> [What you will do]
1 > Do these statements agree with the Django text? Answer yes or no for each and quote the deciding words exactly: (a) Celery can work with only one messaging broker. (b) django-debug-toolbar lets you see cache hits. (c) A developer can still commit code after pre-commit hooks find a problem with it.
2 > Please list every repository address given in the sample hook config of the Django text, each with its "rev" value.

> [Reading text]
^^^^^^^^

25. Django-query-profiler
- django-query-profile can be used if want to check the sql query performance.
26. django-model-utils
- django-model-utils or similar libraries comes up with commonly used utilities. It can be used save time and become productive.
27. Use background workers
- If some request is going to take couple of seconds to return then better to use background works such as celery.
- Celery is a background worker and has support for multiple messaging brokers for the communication.
- djcelery is the well mantained package to use the celery with Django.
- celery communicaty also has celery-beat to run cronjobs or periodic background jobs.
- celery also supports various conditional parameters to retry, alerting, chain of task executions.
- celery can have multiple machines attached to single cluster. Therefore, based on the more load, more computing power can be added.
- celery also has rich dashboard support to visulize the working of workers.
- celery should be used with the messaging broker which provides better persistance and resillent.
28. Never drive the https traffic from Django. Use Nginx or Load balancer to do it.
- To serve the ssl traffic from Django we should put nginx ahead of it or use cloud load balancer.
- Django servers are not well optimized to decrypt and encrypt the ssl certificates. nginx and cloud load balaners has built in support for it and they are well optimized to support it.
29. Use Django Debug Toolbar while development
- django-debug-toolbar is a good library to see sql queries, configuration, cache hits, settings, cpu used, template used etc on each request.
- It also generates good grantt chart to visulize the sql query execution.
30. Use pre-commit hooks
- Whenever we are doing the local development, before doing the git commit we should always check the code quality and automated checks should be in place.
- pre-commit hooks checks the code quality at the time of doing the
git commit
. If pre-commit hooks finds any problem with the code then it does not let the developer commit the code and force the developer the fix the issues in the code. - Eventually
pre-commit hook
practices lead to habbits for the developers. - pre-commit is a great library to install and manage the pre-commit hooks.
- It also has built in pre-commit hooks for python development.
- Our sample pre-commit hook config to get started. It has all the auto formating and code quality checks in place.
repos:
- repo: https://github.com/pre-commit/pre-commit-hooks
rev: v2.3.0
hooks:
- id: check-yaml
- id: end-of-file-fixer
- id: trailing-whitespace
- id: check-ast
- id: check-json
- id: check-merge-conflict
- id: check-symlinks
- id: debug-statements
- id: mixed-line-ending
- id: requirements-txt-fixer
- id: check-added-large-files
- id: detect-private-key
- id: flake8
args: [--max-line-length=170]
- repo: https://github.com/asottile/pyupgrade
rev: v2.7.3
hooks:
- id: pyupgrade
- repo: https://github.com/psf/black
rev: 19.3b0
hooks:
- id: black
- Custom pre-commit hooks can also be developed as per the needs to automate the code reviews.
31. Django specific pre-commit hooks
- Django specific pre-commit hooks are also available.
32. Do squashmigrations at regular intervals.

^^^^^^^^

> [Data segment]
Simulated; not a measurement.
{"material": "amorphous Si₇₄C₁₅N₁₁ at 2.215 g/cm³", "family": "covalent amorphous films", "design": {"base": "Si", "second": "N", "second_percent": 11, "third": "C", "third_percent": 15, "fourth": null, "fourth_percent": 0, "packing": 89}, "nominal_atomic_percent": {"C": 15.0, "N": 11.0, "Si": 74.0}, "method": "One cell of this glass, which learned potentials quenched from the melt and DFT then relaxed. One cell's values scatter about the glass's. Springs hindered gas molecules from forming while it was hot, and where there is Si they also hinder any O from bonding to C or H. The density is an input. So fast a quench leaves far more dangling bonds than a real film has, and the composition may really crystallise or unmix. VASP then calculated the cells in r²SCAN+rVV10 at one k-point, without spin. A cell counts as relaxed if no force is over 0.15 eV/Å. A learned potential proposes how the ions follow a strain or a field, and directions in which it slides are pinned. That can leave one cell's modulus a fifth too high. The moduli are Voigt's averages, an upper bound. Neighbours are counted within 0.4 Å of the sum of their covalent radii but not across four-membered rings, and their means are over the atoms other than hydrogen. The mean bond length averages each kind of bond's median, and leaves out bonds to hydrogen. The formation energy is from the elements' crystals and molecules, whose runs had their own cutoff and k-meshes, with no correction. The electrons' responses are plain r²SCAN's. The spectrum is of independent electrons on a finer mesh, with the empty bands raised by HSE06's shift. The index is at 633 nm, from ε∞ in a finite field, with that spectrum's dispersion. A defect's absorption can pull a cell's index below √ε∞.", "check_against_measurements": {"summary": "Against measurements on deposited films, at their measured densities, this method's mean error, and its root-mean-square error in a change, were: Young's modulus 15% high and 31% (9 cases, and 4 with no value); index 31% high and 76% (10 cases, and 7 with no value); dielectric constant κ 4% low and 23% (13 cases, and 1 with no value). Over amorphous materials of all sorts, they were 1% high and 2% for 50 bond lengths, and 1% high and 13% for 53 coordination numbers. The index did no better than predicting no change. No formation energy or thermal conductivity was compared.", "properties": {"Young's modulus": {"bar": "missed, with an error in a change of 31%, against a bar of 22% and 143% for predicting no change", "least_change_taken_as_resolved": "37%"}, "dielectric constant κ": {"bar": "missed, with an error in a change of 23%, against a bar of 15% and 40% for predicting no change", "least_change_taken_as_resolved": "27%"}, "mean bond length": {"bar": "missed, with an error in a change of 2.7% among films, against a bar of 2% and 22% for predicting no change", "least_change_taken_as_resolved": "4%"}, "mean coordination number": {"bar": "missed, with an error in a change of 13% (15% among films), against a bar of 10% and 69% for predicting no change", "least_change_taken_as_resolved": "17%"}}, "failed": {"refractive index": "an error in a change of 76%, against a bar of 3.5% and 18% for predicting no change"}}, "atoms_in_the_cell": {"C": 15, "N": 12, "Si": 75}, "density_g_per_cm3": 2.215, "youngs_modulus_gpa": 120.703, "mean_coordination": 3.765, "mean_bond_length_angstrom": 2.155, "formation_energy_ev_per_atom": 0.101, "pressure_gpa": -7.552, "bulk_modulus_gpa": 58.236, "shear_modulus_gpa": 52.272, "failures": [], "structure_from_the_learned_potential": {"cubic_cell_side_angstrom": 12.254, "positions_angstrom": {"C": [[1.634, 1.277, 9.77], [10.406, 8.76, 9.344], [3.731, 3.109, 5.399], [10.079, 1.973, 8.444], [5.216, 0.583, 6.427], [3.549, 10.897, 10.92], [7.883, 0.411, 11.938], [10.78, 0.781, 11.142], [3.953, 0.137, 3.503], [11.892, 11.529, 8.771], [8.866, 11.457, 9.188], [4.983, 3.249, 7.806], [2.107, 0.661, 5.98], [6.697, 0.044, 3.764], [1.391, 8.869, 9.657]], "N": [[8.207, 0.388, 6.389], [2.534, 11.277, 8.332], [0.867, 11.261, 11.587], [7.067, 1.326, 8.81], [1.01, 10.046, 6.687], [4.497, 0.942, 9.492], [6.781, 2.71, 5.199], [10.304, 10.629, 6.644], [8.477, 2.895, 10.637], [9.297, 10.192, 11.822], [5.951, 5.284, 5.939], [2.158, 8.917, 0.505]], "Si": [[5.265, 11.033, 4.017], [9.512, 11.81, 5.513], [10.331, 10.55, 8.44], [4.57, 2.368, 0.84], [0.14, 0.098, 10.37], [5.176, 7.627, 8.646], [5.489, 3.622, 6.043], [5.246, 4.061, 9.509], [1.085, 10.333, 8.424], [9.29, 11.787, 11.054], [7.531, 5.15, 0.456], [3.13, 5.057, 10.108], [5.189, 4.712, 0.961], [11.116, 1.006, 0.753], [7.679, 7.59, 12.194], [4.302, 5.402, 3.013], [6.809, 0.96, 5.432], [5.536, 7.887, 11.078], [2.281, 11.571, 2.864], [10.148, 2.414, 10.314], [6.681, 6.31, 7.161], [1.568, 1.72, 7.748], [2.235, 2.1, 0.753], [2.511, 7.02, 2.92], [5.456, 0.604, 2.329], [2.703, 7.266, 8.904], [8.563, 5.484, 8.478], [7.64, 4.451, 10.406], [10.238, 7.203, 8.207], [4.852, 10.937, 6.297], [1.914, 7.136, 0.572], [1.688, 2.956, 10.816], [8.36, 11.637, 3.137], [3.948, 6.236, 11.921], [7.263, 1.646, 10.607], [8.949, 8.906, 10.628], [6.334, 5.632, 4.244], [1.424, 5.912, 4.8], [6.41, 7.949, 4.048], [5.261, 10.323, 11.048], [8.15, 9.841, 0.976], [10.231, 7.755, 5.917], [8.524, 0.752, 8.113], [7.328, 10.258, 9.419], [2.714, 4.018, 4.074], [10.022, 3.716, 7.62], [5.018, 2.07, 10.796], [11.797, 3.974, 11.459], [2.061, 9.941, 11.308], [8.793, 1.039, 1.317], [12.176, 6.392, 11.672], [6.264, 9.457, 7.514], [11.317, 3.245, 1.496], [11.325, 5.655, 5.287], [8.792, 3.437, 1.891], [2.883, 9.251, 2.127], [10.075, 3.576, 5.273], [7.684, 8.186, 5.985], [7.904, 3.735, 4.191], [11.095, 1.265, 5.318], [3.105, 12.215, 9.707], [2.442, 11.171, 6.589], [1.161, 2.712, 2.786], [3.759, 1.206, 5.267], [11.837, 5.384, 7.621], [1.08, 12.239, 0.824], [5.315, 9.263, 2.51], [1.948, 5.746, 7.193], [6.521, 11.507, 0.445], [12.022, 7.994, 10.02], [5.432, 1.436, 8.129], [11.583, 1.021, 7.676], [0.968, 0.739, 4.415], [11.712, 9.878, 5.769], [3.124, 3.516, 7.189]]}}, "structure_relaxed_by_dft": {"cubic_cell_side_angstrom": 12.254, "positions_angstrom": {"C": [[1.637, 1.288, 9.784], [10.41, 8.756, 9.335], [3.734, 3.093, 5.398], [10.082, 1.987, 8.447], [5.221, 0.576, 6.437], [3.537, 10.902, 10.931], [7.873, 0.408, 11.951], [10.779, 0.81, 11.154], [3.948, 0.135, 3.499], [11.888, 11.548, 8.765], [8.863, 11.465, 9.192], [4.997, 3.254, 7.802], [2.109, 0.65, 5.993], [6.696, 0.029, 3.758], [1.393, 8.887, 9.671]], "N": [[8.218, 0.371, 6.395], [2.524, 11.306, 8.352], [0.845, 11.265, 11.581], [7.064, 1.317, 8.825], [1.018, 10.062, 6.697], [4.493, 0.974, 9.505], [6.78, 2.695, 5.19], [10.316, 10.617, 6.63], [8.459, 2.905, 10.648], [9.31, 10.198, 11.825], [5.943, 5.286, 5.902], [2.115, 8.915, 0.505]], "Si": [[5.251, 11.031, 4.052], [9.509, 11.799, 5.498], [10.333, 10.561, 8.452], [4.581, 2.372, 0.837], [0.128, 0.12, 10.373], [5.211, 7.61, 8.643], [5.486, 3.617, 6.026], [5.262, 4.098, 9.497], [1.08, 10.35, 8.449], [9.293, 11.798, 11.059], [7.525, 5.168, 0.458], [3.143, 5.088, 10.09], [5.18, 4.728, 0.952], [11.118, 1.019, 0.779], [7.689, 7.611, 12.215], [4.261, 5.398, 3.002], [6.813, 0.942, 5.439], [5.553, 7.919, 11.076], [2.283, 11.603, 2.838], [10.139, 2.427, 10.324], [6.703, 6.294, 7.127], [1.585, 1.701, 7.777], [2.235, 2.092, 0.748], [2.465, 6.994, 2.917], [5.449, 0.595, 2.323], [2.714, 7.277, 8.89], [8.576, 5.479, 8.439], [7.635, 4.464, 10.396], [10.275, 7.193, 8.197], [4.872, 10.928, 6.314], [1.929, 7.121, 0.543], [1.694, 2.98, 10.818], [8.36, 11.59, 3.108], [3.971, 6.274, 11.906], [7.254, 1.638, 10.623], [8.947, 8.908, 10.63], [6.315, 5.591, 4.194], [1.408, 5.896, 4.802], [6.467, 7.898, 3.96], [5.272, 10.336, 11.047], [8.188, 9.871, 1.0], [10.22, 7.774, 5.889], [8.522, 0.753, 8.121], [7.325, 10.252, 9.433], [2.714, 4.003, 4.077], [10.035, 3.715, 7.604], [5.018, 2.119, 10.794], [11.795, 3.994, 11.446], [2.051, 9.957, 11.319], [8.805, 0.995, 1.324], [12.176, 6.377, 11.652], [6.295, 9.455, 7.508], [11.327, 3.262, 1.49], [11.319, 5.64, 5.295], [8.791, 3.406, 1.857], [2.798, 9.255, 2.125], [10.062, 3.563, 5.254], [7.69, 8.185, 5.951], [7.893, 3.693, 4.155], [11.093, 1.262, 5.328], [3.109, 12.233, 9.738], [2.471, 11.175, 6.62], [1.162, 2.713, 2.781], [3.767, 1.196, 5.271], [11.852, 5.376, 7.636], [1.07, 12.249, 0.809], [5.187, 9.21, 2.647], [1.959, 5.75, 7.181], [6.492, 11.488, 0.46], [12.039, 7.995, 10.03], [5.437, 1.436, 8.126], [11.587, 1.047, 7.676], [0.965, 0.725, 4.43], [11.732, 9.831, 5.829], [3.14, 3.491, 7.195]]}}, "run_times": ["melt and quenches on learned NEPs in LAMMPS, and an anneal on PET-MAD-S 1.6, 6 runs (97 to 102 atoms): 2,534 to 4,554 s each on 4 vCPUs (AMD EPYC, Intel Xeon).", "r²SCAN+rVV10 relaxation in VASP, 6 runs (97 to 102 atoms): 414 to 986 s each on 16 vCPUs (AMD EPYC, Intel Xeon).", "r²SCAN response to a field in VASP, 3 runs (97 to 102 atoms): 2,167 to 5,513 s each on 16 vCPUs (AMD EPYC).", "r²SCAN+rVV10 force constants in VASP, 3 runs (97 to 102 atoms): 904 to 1,134 s each on 16 vCPUs (AMD EPYC).", "r²SCAN+rVV10 elastic constants in VASP, 6 runs (97 to 102 atoms): 1,352 to 2,357 s each on 16 vCPUs (AMD EPYC).", "HSE06 levels in VASP, 4 runs (97 to 102 atoms): 128 to 180 s each on 16 vCPUs (AMD EPYC).", "r²SCAN optical spectrum in VASP, 4 runs (97 to 102 atoms): 692 to 898 s each on 16 vCPUs (AMD EPYC).", "r²SCAN response to a field in VASP, with no result: 141 s on 16 vCPUs (AMD EPYC).", "a step, with no result: 14,035 s on 16 vCPUs (AMD EPYC)."]}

^^^^^^^^

> [Answer section]
1 >
(a) No: "has support for multiple messaging brokers for the communication"
(b) Yes: "django-debug-toolbar is a good library to see sql queries, configuration, cache hits"
(c) No: "it does not let the developer commit the code"

2 >
- https://github.com/pre-commit/pre-commit-hooks, v2.3.0
- https://github.com/asottile/pyupgrade, v2.7.3
- https://github.com/psf/black, 19.3b0